While a royal request for artists to decorate palaces was not unusual, asking for a specific artist definitely was, especially when he happened to be Ghasiram (more about him later on in this post!). The Tilakayit was not keen on sending Ghasiram and Bhawani Singh was not ready to take no for an answer. Eventually, Bhawani Singh managed to lure Ghasiram away from Nathdwara by offering him a monthly salary Rs.150/-, which was double of what he was earning at Nathdwara.

Ghasiram moved to Jhalawar as the Court Painter and therein began an association that lasted about 10-12  years and produced some extraordinary mural paintings, portraits and entire painted rooms at the Garh Mahal — something I was not aware of when I arrived in Jhalawar in November 2016.

A painted room at the Garh Mahal. This one has life-sized portraits, hunting scenes, floral ceilings and more.

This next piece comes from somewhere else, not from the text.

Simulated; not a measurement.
{"formula": "C4H8BrNO2", "space_group": "P2_12_12_1", "property": "Bader charges", "method": {"name": "r²SCAN+rVV10, with Bader's analysis of the density", "program": "our DFT code", "known_error": "In our tests on over 100 crystals, our DFT code's and VASP's mean charges of an element differed by 0.01 e in the median, and by about 0.3 e at most, in perchlorates, where our DFT code's match a calculation with all the electrons."}, "notes": ["Sites are numbered by element in the order of the structure's list, and are given only where an element's atoms differ by 0.05 e or more.", "A Bader charge is not an oxidation state: in a salt it's usually smaller, and in an alloy it also counts how the atoms share the space.", "Our own script averages the atoms' charges, and gives any maximum of the density on a bond between two like atoms of a non-metal or metalloid to those atoms.", "The remaining notes are on the crystal's structure and ground state.", "In a crystal of molecules, the gap in r²SCAN+rVV10 was typically 35 to 45% narrower than by G₀W₀ in our tests."], "structure": {"cell": {"a": 6.098, "b": 9.309, "c": 10.942}, "sites": [["C", "4a", 0.0913, 0.1541, 0.3819], ["C", "4a", 0.142, 0.8703, 0.7285], ["C", "4a", 0.1841, 0.2339, 0.2721], ["C", "4a", 0.2345, 0.016, 0.7637], ["H", "4a", -0.0127, 0.8558, 0.7773], ["H", "4a", 0.046, 0.4165, 0.9282], ["H", "4a", 0.0825, 0.6723, 0.1028], ["H", "4a", 0.0572, 0.2466, 0.2026], ["H", "4a", 0.0802, 0.7566, 0.5682], ["H", "4a", 0.1839, 0.1735, 0.4657], ["H", "4a", 0.2284, 0.9055, 0.5479], ["H", "4a", 0.2487, 0.3389, 0.2963], ["O", "4a", 0.1164, 0.0012, 0.3518], ["O", "4a", 0.1852, 0.1313, 0.7215], ["N", "4a", 0.0971, 0.8633, 0.596], ["Br", "4a", 0.0984, 0.5328, 0.4885]], "relaxed_in": "r²SCAN+rVV10", "starting_structure": "a measured one from the Crystallography Open Database"}, "values": {"mean_charges_e": {"C": 0.6, "H": 0.23, "O": -1.19, "N": -1.14, "Br": -0.72}, "charges_of_unlike_sites_e": {"C1": 0.39, "C2": 0.31, "C3": 0.01, "C4": 1.69, "H1": 0.13, "H2": 0.48, "H3": 0.09, "H4": 0.06, "H5": 0.48, "H6": 0.06, "H7": 0.48, "H8": 0.08, "O1": -1.13, "O2": -1.25}, "mean_basin_volumes_Å3": {"C": 7.1, "H": 5.0, "O": 16.2, "N": 12.9, "Br": 40.6}}, "ground_state": {"method": "r²SCAN+rVV10", "program": "our DFT code", "energy_above_hull_meV_per_atom": 165, "magnetic_order": "none"}, "run_times": {"this_property": ["Our DFT code, r²SCAN+rVV10 single point with Bader charges (64 atoms, 72 k-points): 35 s on 16 vCPUs (AMD EPYC)."]}}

It was Mahijit ji, my host in Jhalawar, who told me about the painted rooms at the Garh Mahal and also that they were not open to the public. That bit of information was disappointing, but my friend Niti and I decided to try our luck when we visited the Garh Mahal

My first view of the Garh Mahal was not very promising — it looked quite forlorn, due to the very visible air of neglect and lack of maintenance surrounding it. Like most palaces, it is not a single structure but a complex with various buildings in different stages of repair and disrepair. Built between 1840 to 1845 during the rule of Jhalawar’s first King, Madan Singh, it was the property of the royal family till all princely states were dissolved after India’s Independence. Thereafter, the Garh Mahal became the property of the government and till fairly recently used to house, among other things, a court, government offices, a police station, a museum, etc. Today, only the Government Museum remains, all others having moved out of the premises.

Try imagining painted rooms inside these plain exterior facades.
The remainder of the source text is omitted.